Dufour, the AILT’s coordinator, says the centre’s mandate is not to duplicate another organization’s mandate in the Atlantic region.

“We’re not there to compete with existing training facilities. We’re there to work with them,” he said. “We try to bring various partners together.”

The AILT has been working on its current simulator project for a little over two years. Dufour said the organization realized that the technology to create the project was available; it was simply a matter of beginning the analysis.

In 2004, they began a training and preliminary literature review to see what technology already existed in Canada, the U.S. and abroad. From there a market analysis and a feasibility assessment for the Atlantic region was completed.

“We also put together an evaluation team consisting of current driver trainers in the Atlantic region,” Dufour said. “With these people, from three of the major carriers based in the Atlantic region and our project managers, we went to visit some of the manufacturers and assess the simulators we’d been looking at buying to make sure that we were buying the right tool.”

Since research and development has begun, the AILT has been talking to various organizations for possible partnerships, including the local trucking associations and the Canadian Trucking Human Resources Council (CTHRC) – all of which Dufour says have been very supportive.

“We’re looking at different options right now as far as where to purchase a simulator and which partners we’ll be involved with. What we have a stake in is the Atlantic region. We’re looking for the well-being of the Atlantic region, and first and foremost the supply of qualified truck drivers to the industry.”

Dufour says the simulator will have many advantages to training and certification, though he reminds that the AILT will leave the actual training up to the driving schools. The AILT will simply provide the tools needed and leave it up to the CTHRC to lobby with the province in order to come up with a uniform certification system. Beside training and certification, other possibilities for the simulator include driver assessment as well as ‘train the trainer’-type applications.

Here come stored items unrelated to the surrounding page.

First-principles data

| Crystal | Symmetry | Case | Theory | Remark | Result |
|---|---|---|---|---|---|
| amorphous SiO2 slab bearing 4.1 OH per square nanometer of surface | - | band of the N-C stretch of CH3 bonded to N (mixed with the skeletal bend at Hf bonded to three N and O; N-C stretch of CH2 bonded to C and N; the higher in wavenumber of 2 such; 2 modes per cell) at the reacting site before the step O-H* + O-Hf(NEtMe)3* → (O)2Hf(NEtMe)2* + HNEtMe (earlier: Hf(NEtMe)4 binds at O-H and loses NEtMe as HNEtMe), 1.5 nm² cell | r2SCAN+rVV10 | one small patch, and a learned potential made the glass | average length of the stretching bonds 1.463 Å; bond-projected interatomic force constant in Cartesian coordinates 18.6 eV/Å²; weight of the assigned motion in the band 19 % |
| Ru | P6_3/mmc | Cd replacing Ru at the I2 fault, (0001) plane, | RPBE on r2SCAN geometries | not checked against measurements; the reference site may not be converged | segregation energy at the site closest to the fault plane (negative = bound) -0.743 eV |
| added Ba atom in a-SiN:H (H content 20 at.%) | - | charge +2, mean over cells' lowest sites | DFT (r2SCAN) | this method missed its lab check; the glass is a bond-switching model; the guest binds to a flaw of the glass in some cells | separation of the barium atom from its closest neighbor 2.65 Å |
| bixbyite In2O3 | - | V_O-mediated S_O diffusion, path: the lowest for long-range travel, charge +2 | hybrid DFT (HSE06) | a rival form or path lies close; not checked against measurements | lowest principal value of the elastic dipole difference, saddle point minus orientation-averaged ground state (positive = expansive) 3.0 eV; intermediate principal component of the activation elastic dipole, saddle point minus orientation-averaged ground state (positive if it expands the crystal) 8.5 eV; largest eigenvalue of ΔPij = Pij(saddle) − ⟨Pij(ground state)⟩ averaged over orientations (positive for lattice expansion) 17.4 eV |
Calculated properties

Formula & Space group & Method & Remark & Result \\
\hline
trigonal Mo2Ti2SSe7 & P3m1, No. 156 & DFT (PBEsol) & - & N(E) within ~0.4 eV of EF 0.289 states/eV per atom \\
monoclinic lutetium pyrogermanate & C2/m, No. 12 & HSE06 hybrid DFT & - & calculated bandgap energy 5.75 eV \\
hexagonal intermetallic SrIr3Ga2 & P6/mmm, No. 191 & PET-OMAD-S (machine-learned potential) & - & average volume per atom 17.4 Å3/atom \\
monoclinic ScYNa2Se2S2 & P2/m, No. 10 & DFT (PBEsol) & doubtful & conduction-band effective mass 0.58 mₑ \\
Simulation summary

We ran HSE06 hybrid DFT on Li6Ag2B (Fm-3m, No. 225) (cell parameters taken from Pd6Ag2B) and found that its density of states N(E) averaged over approximately E_F ± 0.2 eV is 0.352 states/eV per atom.
We ran rMS-RPBEl on NbRuSi (P-6m2) (on the lattice of NbRuGe) and found that its density of states N(E) averaged over approximately E_F ± 0.2 eV is 0.526 states/eV per atom and its mean magnitude of the group velocity on the Fermi surface is 5.405 10⁵ m/s.
We ran DFT-LDA on Sn2AsTe (R-3m, No. 166) and found that its density of states N(E) averaged over approximately E_F ± 0.2 eV is 0.540 states/eV per atom.
When Ta4GaC2P (P-6m2, No. 187) is calculated with MS-B86bl, the density of states N(E) averaged over approximately E_F ± 0.2 eV is 0.322 states/eV per atom.
We ran DFT-LDA on ZnNi2Si2 (I4/mmm, No. 139) and found that its density of states N(E) averaged over approximately E_F ± 0.2 eV is 0.442 states/eV per atom.
When TaAlCu4 (F-43m, No. 216) is calculated with HSE06 hybrid DFT, the density of states N(E) averaged over approximately E_F ± 0.2 eV is 0.690 states/eV per atom, the modulus of rigidity (Hill average) is 46.60 GPa, the Hill-averaged Young's modulus is 127.0 GPa, the c11 is 193.4 GPa, the c12 is 135.6 GPa and the c44 is 64.17 GPa.
We ran WC on HfVAl2 (P4/mmm, No. 123) and found that its density of states N(E) averaged over approximately E_F ± 0.2 eV is 0.664 states/eV per atom and its mean magnitude of the group velocity on the Fermi surface is 3.644 10⁵ m/s.
When α-ditungsten carbide (P-3m1, No. 164) is calculated with LAK, the density of states N(E) averaged over approximately E_F ± 0.2 eV is 0.460 states/eV per atom and the mean magnitude of the group velocity on the Fermi surface is 7.038 10⁵ m/s.
When B2 PdLi is calculated with GW (G₀W₀@PBEsol), the density of states N(E) averaged over approximately E_F ± 0.2 eV is 0.376 states/eV per atom and the mean magnitude of the group velocity on the Fermi surface is 8.123 10⁵ m/s.
When ZrAuF6 (P-1) is calculated with r²SCAN+D3(BJ), the density of states N(E) averaged over approximately E_F ± 0.2 eV is 0.557 states/eV per atom.
We ran HSE06 hybrid DFT on Fe3N (P6322) and found that its density of states N(E) averaged over approximately E_F ± 0.2 eV is 0.293 states/eV per atom, its spin polarization near E_F is -43.01 % and its highest spin moment of any atom is 3.271 Bohr magnetons. When it is measured, the ordered moment is 2.2 μB (powder, for Fe, 4.2 K, time-of-flight neutron diffraction).
When Sn3C5 (P-43m, No. 215) is calculated with SCAN, the density of states N(E) averaged over approximately E_F ± 0.2 eV is 0.170 states/eV per atom.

First-principles data

r2SCAN meta-GGA run on HfZrO4 [No. 7], Si-for-Hf substitution neighboring a H interstitial, polar orthorhombic phase, Hf and Zr in alternate (001) planes, charge +1, C1 symmetry, local vibrational mode: the highest of 2, mainly a stretch of O-H (remark: the structure may be metastable in r2SCAN; the neighbours' giving way would lower it by roughly 1%) finished: anharmonic fundamental wavenumber (along this mode alone) = 3313 cm-1, anharmonic first-overtone wavenumber = 6408 cm-1, anharmonic fundamental wavenumber (with D in place of H) = 2450 cm-1, anharmonic H/D wavenumber ratio = 1.352, anharmonic change of the wavenumber (from the harmonic one) = -5.8 %
r2SCAN meta-GGA run on bixbyite In2O3 [No. 206], N-for-O substitution neighboring a H interstitial, charge 0, C1 symmetry, local vibrational mode: the highest of 4, mainly a stretch of N-H finished: anharmonic fundamental wavenumber (along this mode alone) = 3172 cm-1, anharmonic first-overtone wavenumber = 6181 cm-1, anharmonic fundamental wavenumber (with D in place of H) = 2346 cm-1, anharmonic H/D wavenumber ratio = 1.352, anharmonic change of the wavenumber (from the harmonic one) = -4.7 %
r2SCAN meta-GGA run on cubic diamond (C), N at a substitutional site neighboring a H interstitial, charge 0, C3v symmetry, local vibrational mode: the highest of 2, mainly a stretch of C-H finished: anharmonic fundamental wavenumber (along this mode alone) = 3257 cm-1, anharmonic first-overtone wavenumber = 6463 cm-1, anharmonic fundamental wavenumber (with D in place of H) = 2391 cm-1, anharmonic H/D wavenumber ratio = 1.362, anharmonic change of the wavenumber (from the harmonic one) = -3.0 %
r2SCAN meta-GGA run on m-HfO2, N-for-O substitution neighboring a H interstitial, charge +2, at a 3-fold site of O, C1 symmetry, local vibrational mode: the highest of 3, mainly a stretch of N-H finished: anharmonic fundamental wavenumber (along this mode alone) = 3252 cm-1, anharmonic first-overtone wavenumber = 6349 cm-1, anharmonic fundamental wavenumber (with D in place of H) = 2406 cm-1, anharmonic H/D wavenumber ratio = 1.352, anharmonic change of the wavenumber (from the harmonic one) = -4.4 %
r2SCAN meta-GGA run on h-BN [P63/mmc], interstitial H next to interstitial H, at the measured lattice, charge 0, nearly C2h symmetry, local vibrational mode: the only one, mainly a stretch of H-H finished: anharmonic fundamental wavenumber (along this mode alone) = 4219 cm-1, anharmonic first-overtone wavenumber = 8197 cm-1, anharmonic fundamental wavenumber (with D in place of both H) = 3034 cm-1, anharmonic H/D wavenumber ratio = 1.390, anharmonic change of the wavenumber (from the harmonic one) = -5.3 %
r2SCAN meta-GGA run on α-Al2O3 [No. 167], C-for-O substitution neighboring a H interstitial, charge +1, C1 symmetry, local vibrational mode: the highest of 3, mainly a stretch of C-H finished: anharmonic fundamental wavenumber (along this mode alone) = 3083 cm-1, anharmonic first-overtone wavenumber = 6044 cm-1, anharmonic fundamental wavenumber (with D in place of H) = 2284 cm-1, anharmonic H/D wavenumber ratio = 1.350, anharmonic change of the wavenumber (from the harmonic one) = -3.8 %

{"formula": "K3LiBr4", "sg": "R-3c", "xc": "r²SCAN+rVV10", "elastic shear modulus [GPa]": 9, "elastic modulus (E) [GPa]": 23}
{"formula": "Cs2NaInAs2", "sg": "Ibam, orthorhombic", "case": "temperature: 300", "xc": "r²SCAN+rVV10", "κL along c at 300 K (r2SCAN-BTE) [W m-1 K-1]": 1.91}
{"formula": "CaCuP", "sg": "P6_3/mmc, hexagonal", "xc": "HSE06", "theoretical bandgap [eV]": 0.4, "experiment": "CaCuP (hexagonal, planar Cu-P sheets, P63/mmc): optical gap = 2.5 eV (film, optical transmission and reflection)"}
{"formula": "CrAl4", "sg": "Im-3m, cubic", "xc": "a learned potential, on a structure that the potential relaxed and DFT didn't", "V_MLIP (MLIP-relaxed geometry, not DFT-relaxed) [Å³/atom]": 18.21, "MLFF formation energy E_form of the MLFF-optimised structure without DFT re-optimisation [eV per atom]": 0.005, "MLP-predicted formation energy with respect to competing phases for a structure relaxed by the MLP only, without DFT [meV atom⁻¹]": 136, "experiment": "CrAl4 (ε): formation enthalpy = -0.178 eV/atom"}
{"formula": "SrCaCoN2", "sg": "C2/m, monoclinic", "xc": "r²SCAN", "total magnetic moment per atom [Bohr magnetons per atom]": 0.0}
{"formula": "Li2BC11", "sg": "Pmm2", "case": "spin-orbit: if heavy", "xc": "linear response in r²SCAN", "λe-ph": 0.26}
{"formula": "La4Ni2ZrTiO12", "sg": "P-1, triclinic", "xc": "HSE06, on the structure from r²SCAN+U, of the electrons alone, at long wavelengths", "index of refraction": 2.180, "optical birefringence": 0.054}
{"formula": "Li2BaTb2Sc2Te6", "sg": "R-3m, rhombohedral", "xc": "r²SCAN", "redness minus yellowness (a* − b*)": 31}
{"formula": "TlTe", "sg": "R3m", "xc": "r²SCAN+rVV10", "compression modulus [GPa]": 22}
{"formula": "MgH2", "sg": "Cmce, orthorhombic", "xc": "rev-vdW-DF2", "V/N [Å³/atom]": 12, "experiment": "MgH2 (P42/mnm): volume = 10.27 Å³/atom (diffraction)"}
{"formula": "Pt2Bi3Sb", "sg": "R-3", "xc": "r²SCAN", "formation energy per atom [eV per atom]": -0.3}
{"formula": "BaAgP", "sg": "P6_3/mmc, hexagonal", "case": "temperature: 600, bands: hse06, carriers: holes, doping: 19", "xc": "AMSET without the carriers' screening of phonons (r²SCAN's bands fitted to HSE06's, with spin-orbit coupling)", "μh (AMSET, 600 K) [cm²/(V s)]": 71, "μh (AMSET, 600 K, second-best axis) [cm²/(V s)]": 100, "fraction of hole scattering due to polar phonons in the pure crystal at 600 K [%]": 98, "inverse hole lifetime due to polar phonons in the impurity-free crystal at 600 K [per ps]": 99.3, "μp from AMSET at 600 K and 10¹⁹ holes/cm³ [cm²/(V s)]": 64, "hole conductivity σp from AMSET (10¹⁹ holes/cm³, 600 K) [S/cm]": 103}
{"formula": "Ba4Al6WO16", "sg": "I-4m2", "xc": "r²SCAN", "V/N [Å³/atom]": 17}
{"formula": "Ta5As4", "sg": "I4/m", "xc": "r²SCAN+rVV10", "elastic shear modulus [GPa]": 82, "elastic modulus (E) [GPa]": 206}
{"formula": "Mg8Ti4C2O9N", "sg": "P-3m1", "xc": "r²SCAN", "total magnetic moment per atom [Bohr magnetons per atom]": 0.0}
{"formula": "YTaRu4Sn2", "sg": "P4/mmm, tetragonal", "xc": "HSE06", "theoretical bandgap [eV]": 0.4}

Calculated properties

When C2 La1 Nb1 (R-3m, #166) is calculated with PBEsol, the density is 7.455 g/cm³, the mean distance to the nearest neighbour is 2.347 Å, the lattice constant a is 3.324 Å, the lattice constant c is 17.87 Å and the mean distance from the La site to its 6 nearest neighbours is 2.629 Å.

DFT results

non-crystalline InGaZnO<sub>4</sub> formed by cooling at 270 kelvin per picosecond, 13 O atoms (those within 4 Å of the defect) at an O vacancy holding one H (charge -1; as H on metal; the missing O was bonded to 2 In, 1 Ga and 1 Zn; nearest metals Zn at 1.8 Å, In at 1.8 Å, Ga at 1.9 Å, In at 2.7 Å and Ga at 3.3 Å) | r²SCAN (remark: not checked against measurements; a learned potential made the glass; it may ionize in a larger cell; metals trap two of the electrons, and in HSE06 such forms are almost never as stable as charge +1; includes a lasting rearrangement of the glass; without the cell's charged background, about 0.2 eV higher per unit of positive charge) | mean initial-state chemical shift in O 1s binding energy with respect to the same sites in the defect-free host: -0.09 eV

Simulation summary

formula & symmetry & case & theory & remark & result \\
\hline
AuCoBa2N2 & #47 & - & DFT-HSE06 & - & magnetic moment 0.00 μ_B/atom \\
Mn3Ta5 & #123 & - & DFT-PBEsol & - & atomic volume 14.9 A^3/atom \\
Sn3SeTe2 & I4/mmm & on the lattice of Ge3SeTe2 & DFT-r2SCAN & - & R at 589 nm 73.36 %; RI at 589 nm 3.348; k at 589 nm 5.601; RI at 193 nm 1.215; k at 193 nm 2.007 \\
Sn3SSe3Te2 & #156 & P3m1 order with 25% unlike pairs & r2SCAN+D3(BJ) & - & calculated energy gap 0.00 eV \\
Ga2Mn & #123 & - & WC & - & DOS near EF (about ±0.2 eV) 0.461 states/eV per atom; ⟨vF⟩ 4.254 10⁵ m/s; spin polarisation in the vicinity of the Fermi level -5.90 %; maximum local spin moment 1.646 μ_B \\
Ga2Ru3Mo3 & #160 & +1% biaxial strain in the (0001) plane & DFT-PBEsol & - & atomic volume 14.4 A^3/atom \\
Pb6Ba & #63 & - & vdW-DF2 & - & DOS near EF (about ±0.4 eV) 0.494 states/eV per atom \\
Pd9Mn2Zr & #123 & +1.2% uniaxial strain along [100] & PET-OMat-S (machine-learned potential) & - & atomic volume 15.6 A^3/atom \\
AlGa3N4 & #156 & -1.6% uniaxial strain along [0001] & GLLB-SC & - & directionally averaged hole effective mass (harmonic mean) 0.621 m₀ \\
Fe5Nb4Sc & #123 & +1.2% uniaxial strain along [100] & vdW-DF2 & - & DOS near EF (about ±0.2 eV) 0.861 states/eV per atom; spin polarisation in the vicinity of the Fermi level 59.65 %; maximum local spin moment 1.090 μ_B \\
Ir6MnTa & #123 & spins 120° spiral & DFT-PBEsol & - & magnetic moment 0.00 μ_B/atom \\
rubidium lead trichloride (RbPbCl3) & #167 & - & r2SCAN+SOC & - & ΔEf -1.67 eV atom⁻¹ \\
VAuO3 & #148 & - & SCAN & - & directionally averaged hole effective mass (harmonic mean) 1.614 m₀ \\
C14H8CuAs6O2 & #2 & at 3 GPa & rVV10 & - & DOS near EF (about ±0.4 eV) 0.100 states/eV per atom \\
Ni3PdB2 & #42 & +2% uniaxial strain along [100] & DFT-HSE06 & - & DOS near EF (about ±0.2 eV) 0.343 states/eV per atom \\
NbTaO5 & #8 & +4.5% shear strain between [001] and [010] & DFT-HSE06 & - & calculated energy gap 4.37 eV \\
NiCrF6 & #148 & -3% biaxial strain in the (0001) plane, other dimensions held & DFT-HSE06 & - & calculated minimum direct band gap 2.752 eV; maximum local spin moment 1.810 μ_B; total energy per atom referenced to zero strain 4.150 meV per atom; ⟨σ∥⟩ (tension positive) -1.945 GPa \\
L10 manganese aluminum & - & - & r2SCAN+SOC & - & magnetic moment 1.35 μ_B/atom \\
Al2In2PSb3 & #160 & - & PET-OMAD-S (machine-learned potential) & without LO-TO splitting & highest-frequency Γ mode without LO–TO splitting 410 1/cm \\
Ga4CuPd3La2 & #115 & - & PET-OMAD-S (machine-learned potential) & doubtful: it relaxed to a cell whose proportions differ from the given one's by over 8%; without LO-TO splitting & highest-frequency Γ mode without LO–TO splitting 215 1/cm \\
Au3RhKC6N6 & #149 & - & DFT-PBEsol & - & atomic volume 17.4 A^3/atom \\
Co4Ru & #87 & - & DFT-PBEsol & - & maximum local spin moment 0.910 μ_B \\
In2PdMg5 & #139 & -1% biaxial strain in the (001) plane & DFT-HSE06 & doubtful & DOS near EF (about ±0.2 eV) 0.368 states/eV per atom \\
IrSbTe & #31 & on the lattice of IrAsTe & MACE-MPA-0 (machine-learned potential) & - & VRH shear modulus G 75.52 GPa; Young's modulus (Voigt–Reuss–Hill average) 202.4 GPa; Poisson's ratio (Hill) 0.340; speed of sound (longitudinal, polycrystalline) 5.186 km/s; vt (polycrystal) 2.551 km/s; θD from the mean sound velocity 308.8 K \\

There are a number of different types of simulators available. The AILT is looking for a ‘fixed’ simulator (one that would stay in one place based on market demand) as well as portable ‘motion’ simulators. Regardless of numbers, Dufour says the technology will be top-of-the-line.

“We’re not looking at what we call ‘Nintendo’ type simulators,” he said. “We’re not looking at toys here. We’re looking at very high-calibre equipment. We want to make sure that as technology evolves, what we have will evolve with it.”

As far as project completion is concerned, the AILT has many goals in mind, but at this point the main issue is arranging for financing. Dufour said he hopes to have some solid financial backing in place and operations up by the spring or summer of next year.

“The moral support is there. Basically it’s going to come down to dollars and cents,” he said.